Ouch. Obviously we’re encouraged to imagine our own town on the list (“woe to you Mount Dennis, woe to you Weston”) and make sure we stay off the unwelcoming path, because that path does not end well.

So that’s the first word, what about the last? If the last word in this encounter is the most important, then what do we make of “Receive the Holy Spirit. If you forgive anyone’s sins, their sins are forgiven; if you do not forgive them, they are not forgiven.” Ignoring the Little Pentecost of “receive the Holy Spirit (that would be jumping ahead) we are left with this seemingly straight-forward description of the mechanics of forgiveness.

And this is really just a restatement of a lesson Jesus gave in Matthew 18. He describes the biblical standard for discipline in the church (first one-on-one, then with a witness, and so on) and then he adds this summary: "Truly I tell you, whatever you bind on earth will be bound in heaven, and whatever you loose on earth will be loosed in heaven.”

First, I have to say that λύο is my absolute favourite verb in Greek, and second notice that the topic is really the same one as above. You will encounter all sorts of resistance on the road, and you will tempted to say “woe to you” at every turn, but recall that “if you forgive anyone’s sins, their sins are forgiven; if you do not forgive them, they are not forgiven.” To bind or to loose is a huge responsibility, and the church must tread carefully when we give into the temptation to condemn. In other words, forgiveness is usually the best policy, since the Kingdom of God is near anyway.

So in the end, both the first word and the last word involve being sent: taking the message of the Kingdom of God into the world and wrestling with the outcome. Sharing the Good News that God is near and even within you and hoping against hope that the message will be received. It is an awesome responsibility, so how are we doing?

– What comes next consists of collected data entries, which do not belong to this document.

First-principles data

Task: estimate the PBEsol result for Na2Mg2SbAs (space group P4mm, #99) (m/n superlattice, m = 1, n = 1).
Answer: hole effective mass (harmonic mean over directions) 0.432 mₑ, isotropic shear modulus μ (Hill approximation) 18.33 GPa, Hill-averaged Young's modulus 46.11 GPa, largest normal-mode wavenumber at the simulation cell's Brillouin-zone center 292.2 cm-1, ν_VRH 0.257 and longitudinal sound velocity vl (polycrystalline) 4.162 km s⁻¹

Task: estimate the r2SCAN+rVV10 result for Cu4Fe2SiGeS8 (space group Pm, #6) (remark: doubtful).
Answer: hole effective mass (harmonic mean over directions) 1.518 mₑ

MgZn2SeTe2 in Imm2 | HSE06@PBE | theoretical energy gap: 2.1 eV
Co6PdPtSi8 in R3 | SevenNet-0 (machine-learned potential) | Debye temperature from elastic wave velocities: 415.3 K
β-FeB in Pnma, (001) surface, 4.0 Å film | r2SCAN | total magnetic moment per atom: 1.1 Bohr magnetons per atom
TiGeSi in C2/c | r2SCAN (remark: doubtful: it includes the strain energy of another functional's geometry) | formation energy: -0.4 eV atom⁻¹
W2GeSi3 in Amm2 | rVV10 | density of states within about 0.4 eV of the Fermi energy: 0.178 states/eV per atom
Janus SnSSe, ultrathin sheet, 4 monolayers | r2SCAN+rVV10 (remark: doubtful) | IP: 6.7 eV
delafossite InCuO2 in R-3m | MACE-MPA-0+D3(BJ) (machine-learned potential) | mean atomic volume: 14 Å³/atom [experiment: volume 13.60 Å³/atom (diffraction)]
In3AsSb2 in I-4m2 | PET-OMat-S (machine-learned potential) | mean atomic volume: 34 Å³/atom
calcium diiodide in Pnnm | r2SCAN | mean atomic volume: 42 Å³/atom
RuPtO4 in Cmmm | PBE | density of states within about 0.2 eV of the Fermi energy: 0.577 states/eV per atom | spin polarization near the Fermi level: 26.66 % | largest atomic spin magnetic moment: 0.334 μB
InGa2As3 in P3m1, (11-20) surface, film thickness 8.2 Å | PBEsol | surface energy σ: 0.6 J/m2
NbWO4 in P21/c | HSE06 | theoretical energy gap: 0.0 eV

formula; system; theory; deformation energy of the surface [eV]; interaction term of the adsorption energy, with adsorbate and surface in their deformed geometries [eV]; E_c^nl contribution to E_ads [eV]; change in vibrational zero-point energy (ZPE) due to adsorption [eV]; highest harmonic vibrational frequency of the adsorbate [cm⁻¹]
single O atom on clean rutile-phase SnO₂(110); coverage 0.78 per nm²; r2SCAN+rVV10; 1.01; -3.26; -0.13; 0.08; 848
DFT results

NaBaCoH6 in F-43m, +3.38% shear strain between [110] and [001] / DFT-r2SCAN / computed smallest direct gap: 2.458 eV
In3Al3As4P2 in Cm, #8, at 1 GPa / GW (G0W0 from r2SCAN) / computed smallest direct gap: 1.821 eV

Within r²SCAN0, SrLiAs [No. 194] is found to have a volume of 23.6 Å³ per atom. Measurements on SrLiAs (Pnma) find a volume of 23.13 Å³/atom (295 K, diffraction).
MgHfTe2 [P63/mmc] was studied in AM05, where its calculated VBM–CBM gap equals 0.00 eV.
Within DFT-r2SCAN, Fe5Pt6Co [Cmmm] is found to have a calculated density of 15.06 g cm⁻³, an avg. NN distance rNN of 2.650 Å, a unit-cell parameter a of 3.859 Å, a b of 11.61 Å, a cell length c of 7.423 Å and a Co-site bond length averaged over the 12 nearest neighbours of 2.670 Å.
CuInSTe [R3m] was studied in DFT-HSE06, where its DOS near EF (about ±0.2 eV) equals 0.155 states/eV per atom, its Hill shear modulus equals 17.80 GPa, its VRH Young's modulus equals 48.27 GPa, its elastic constant C11 equals 83.11 GPa, its elastic constant C12 equals 50.33 GPa and its elastic constant C13 equals 34.54 GPa.
Within DFT-r2SCAN, Ga6P3AsSb2 [P3m1] is found to have a volume of 23.4 Å³ per atom.
C12H10CuN12 [No. 2] (+1.5% biaxial strain parallel to (001), zero out-of-plane strain) was studied in rVV10, where its magnetic moment equals 0.03 μB per atom.
Within DFT-PBEsol, Li2ZnBr2I2 [No. 1] (uniaxially strained by +2% along [010]) is found to have a volume of 30.1 Å³ per atom.
Within r²SCAN+D3(BJ), HNiS2 [No. 31] (lattice fixed to that of HRhS2) is found to have a DOS near EF (about ±0.2 eV) of 0.359 states/eV per atom.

First-principles data

crystal  symmetry  functional  remark  enthalpy of mixing ΔH_mix from the P21/m end members V2O5 and Nb2O5 [meV/atom]
Nb3VO10  Pm  MS1  doubtful: it includes the strain energy of another functional's geometry  24.62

For those of us who have the opportunity to occasionally work with other churches, there are resources available to help them find their way in the troubled and uncertain future that seems set before us. And one of the resources we commend to churches that are not as clever or advanced as Central United Church is something called the Natural Church Development Survey.

Developed by a Swiss theologian, the survey takes a look at all the aspects of congregational life and does some computer-based magic to generate a result. And if you are suddenly thinking ‘hey, that sounds like fun, we should do that too’ you can set that thought aside. We have found that every United Church that takes the survey comes out in exactly the same place: brilliant at doing and not so good at being. Happy to do the work, but reluctant to talk about it. Keen to engage the world out there, but hesitant to ponder the life in here (the heart).

It seems that when we hear the words “As the Father has sent me, I am sending you” we think dinner for eighty and Habitat for Humanity and units with rent-geared-to-income and harm reduction and the benevolent fund. We immediately want to do something rather than be something. An it’s not your fault. We internalized the message from our Creed about the Jesus “who works in us and others by the Spirit” and we roll up our sleeves. We’re ready to work and so we say “how can I help?”

So to remain with our Creed, we are first in line to “to seek justice and resist evil,” but somewhat reluctant “to proclaim Jesus, crucified and risen, our judge and our hope.” We are increasingly adept at living “with respect in Creation,” but uncertain how we daily “celebrate God's presence.” It’s all in there—the doing and the being—but we’re just better at the doing.

So I encourage you to dwell in the peaceful presence of the Risen Christ, and just be. I’m tempted to say “just do it,” but I won’t. Instead, just be it. Amen.